& in XML stream stops parsing

Dear TTRSS developers, I recently started having problems with a particular feed (see debug log below). It is no longer parsing correctly on my installation of TTRSS (no Docker). The same happens when I use TTRSS’s demo URL on this site which runs Tiny Tiny RSS v21.05-b2f888e. Also, the myfeedsucks page shows errors on the stream. Here is the debug output from TTRSS:

[07:24:14/117] start
[07:24:14/117] setting basic feed info for 12…
[07:24:14/117] running HOOK_FETCH_FEED handlers…
[07:24:14/117] === 0.0000 (sec) Af_Comics
[07:24:14/117] feed data has not been modified by a plugin.
[07:24:14/117] local cache will not be used for this feed
[07:24:14/117] last unconditional update request: 2021-05-11 07:23:47
[07:24:14/117] stored last modified for conditional request:
[07:24:14/117] fetching Wissenschaftsstadt Darmstadt (force_refetch: 1)…
[07:24:15/117] fetch done.
[07:24:15/117] effective URL (after redirects): Wissenschaftsstadt Darmstadt (IP: 85.10.253.17)
[07:24:15/117] server last modified:
[07:24:15/117] saving to local cache: cache/feeds/7a6c0aff575b607d4c68790500645d96c1e9c385.xml
[07:24:15/117] running HOOK_FEED_FETCHED handlers…
[07:24:15/117] feed data has not been modified by a plugin.
[07:24:15/117] fetch error: LibXML error 68 at line 269 (column 643): xmlParseEntityRef: no name

[07:24:15/117] + LibXML error 68 at line 269 (column 643): xmlParseEntityRef: no name

[07:24:15/117] + LibXML error 68 at line 269 (column 1298): xmlParseEntityRef: no name

[07:24:15/117] update failed.

As far as I was able to analyze the “no name” error 68 situation, it is due to two non-escaped ampersands (&) in the XML stream. Since the stream is not in my hands, I would like to ask the question if TTRSS can circumvent this situation?
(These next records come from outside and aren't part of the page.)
Computed values

With HSE06@PBE, we obtain for Cd2SSe (Cm) a computed Eg^dir of 1.585 eV.

With DFT-PBEsol, we obtain for Al1 In2 P3 (P-3m1) a mass density of 5.131 g/cc, a mean distance to the closest neighbouring atom of 2.626 Å, an a-axis length of 3.764 Å, a lattice constant c of 9.218 Å and an average nearest-neighbor distance at the 6-coordinate P site of 2.664 Å.

Calculations on Cu with DFT-PBE yield an electronic DOS in a window of about ±0.2 eV centered on the Fermi energy of 0.309 states/eV per atom and a Fermi velocity averaged over the Fermi surface of 10.76 10⁵ m/s.

Calculations on Ge2 N8 Si3 Sn1 (C2) with mBJ yield a computed band gap of 3.46 eV.

Calculations on As1 Ga1 In1 Sb1 (Pmm2) with DFT-PBE yield an average volume per atom of 29.9 Å³/atom.

With PET-OMAD-S (machine-learned potential), we obtain for NbRu2Al (P4/mmm) (+2.25% shear strain between [110] and [001]) a total energy per atom referenced to zero strain of 2.395 meV atom⁻¹ and a σ_shear of 2.374 GPa.

With DFT-PBE, we obtain for Al1 In1 O6 Sc2 (R3) (-2% biaxial strain in the (0001) plane) a computed band gap of 3.61 eV.

With MACE-MPA-0 (machine-learned potential), we obtain for Al6 Ir5 Rh1 (P4/mmm) a heat of formation of -0.98 eV atom⁻¹.

Calculations on Ni1 Si1 V1 (P-62m) (on the lattice of VRuSi) with vdW-DF-C09 yield an electronic DOS in a window of about ±0.2 eV centered on the Fermi energy of 1.091 states/eV per atom, a spin polarization near the Fermi level of 28.19 % and a largest single-site spin moment (m_max) of 0.694 μB.

With PET-OMat-S (machine-learned potential), we obtain for Co3 Mn3 Pt2 (P-4m2) (+0.5% uniaxial strain along [001]) a total energy per atom referenced to zero strain of 0.175 meV atom⁻¹ and a uniaxial tensile stress (negative in compression) of 0.906 GPa.

Calculations on Co4 Ge1 Ni4 Si3 (Pm) (+2% uniaxial strain along [010], other dimensions held) with DFT-PBE yield a mean distance to the closest neighbouring atom of 2.335 Å, a shortest Si–X distance (X in the first shell) of 2.265 Å and a longest center-to-vertex distance in the Si coordination polyhedron of 2.756 Å.

Calculations on Na1 Ni1 O2 (Cmcm) (no spin) with DFT-PBEsol yield an a-axis length of 2.820 Å, a lattice constant c of 10.37 Å, a mass density of 4.776 g/cc and a mean distance to the closest neighbouring atom of 1.999 Å. Experimentally, Na1 Ni1 O2 (monoclinic low-temperature form, C2/m) has a density of 4.72 g/cm³.

Calculations on C2 Ta1 Ti1 (R3m) with revPBE yield an electronic DOS in a window of about ±0.2 eV centered on the Fermi energy of 0.356 states/eV per atom and a Fermi velocity averaged over the Fermi surface of 4.847 10⁵ m/s.

Calculations on paraelectric hexagonal YMnO3 (P63/mmc) (+2% biaxial strain in the (10-10) plane, other dimensions held) with DFT-PBE yield a shortest Mn–X distance (X in the first shell) of 1.916 Å.

Calculations on CdAg (Pm-3m) with DFT (r2SCAN) (remark: without LO-TO splitting) yield an ω_max(Γ) of 129 cm^-1.

Calculations on BaMgOS (Cmcm) with DFT (r2SCAN) (remark: without LO-TO splitting) yield an ω_max(Γ) of 671 cm^-1.

Calculations on K6 Te4 Zn1 (P63mc) with DFT-PBE yield a me* of 0.27 mₑ.

Calculations on Mo1 Re3 S4 Te4 (R3m) (+3% biaxial strain in the (0001) plane) with DFT-PBE yield an a-axis length of 7.386 Å, a lattice constant c of 17.50 Å, a mass density of 7.794 g/cc, a mean distance to the closest neighbouring atom of 2.523 Å, a shortest S–X distance (X in the first shell) of 2.350 Å and a longest center-to-vertex distance in the S coordination polyhedron of 2.361 Å.

With PET-OMat-S (machine-learned potential), we obtain for C2 Nb1 Ta1 (Cm) (+1% uniaxial strain along [001]) an average volume per atom of 11.4 Å³/atom.

Calculations on N3 W2 Zr1 (I4/mmm) with DFT-PBE yield a heat of formation of -0.39 eV atom⁻¹.

Calculations on Cd2 Mo1 O8 W1 (P2) (+1.2% uniaxial strain along [001]) with DFT-PBEsol yield an a-axis length of 5.003 Å, a lattice constant b of 5.859 Å, a lattice constant c of 5.104 Å, a mass density of 7.024 g/cc, a mean distance to the closest neighbouring atom of 1.898 Å and a shortest Mo–X distance (X in the first shell) of 1.771 Å.

With DFT-PBE, we obtain for As1 Nb1 Se8 Tl6 (P-43m) (-1% biaxial strain in the (001) plane) a me* of 0.38 mₑ.

With DFT-PBEsol, we obtain for Hf3 N5 Zr2 (I4/mmm) an electronic DOS in a window of about ±0.2 eV centered on the Fermi energy of 0.313 states/eV per atom.

Calculations on Ga1 In10 Sn1 (C2) (+2.4% biaxial strain in the (001) plane) with MACE-MPA-0 (machine-learned potential) yield an average volume per atom of 26.7 Å³/atom.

Unfortunately, PHP is not my language but for those who are able to code PHP, the following link contains a few ways to work around this issue on TTRSS side:

Maybe TTRSS can improve on its robustness. But I am also willing to forward any suggestions from your side to the RSS stream owner if there is potential for them to improve the situation. Best regards.

what if, instead, feed publishers stopped generating broken XML documents? :thinking:

Thanks for the quick reply. In which way is it broken? Is my assumption correct that it is due to the ampersands? Should they replace "&" with "&" for example? I will try to improve the situation and let them know.

i’m not going to explain libxml errors to you, forum poster ripley.

they should replace whatever garbage they are using to generate XML documents.

Great. Thanks for the info.

Ah, good old fox, always the charmer :wink:

Because it’s the feed of my home city’s website, I just shot them a short email about the problem. We’ll see what they make of it.

that’s just how things are. attempting to fix broken XML on the consuming side is an impossible task, it’s a complex format which might be broken in so many different ways.

that’s just how things are. attempting to fix broken XML on the consuming side is an impossible task, it’s a complex format which might be broken in so many different ways.

I agree with you with regards to the topic, but in my experience a little less… direct style of communication often proved helpful. If you start off by stepping on people’s toes, they aren’t that much inclined to listen to what you have to say. I’m not suggesting to sugar coat everything, but a slap doesn’t sting as much if do it with a smile instead of a scowl :wink:

Anyway, that’s off topic in this thread in any case.

I did the same and I hope they get it right. They were successful in quickly fixing a certificate problem a year ago. So, let’s keep our fingers crossed.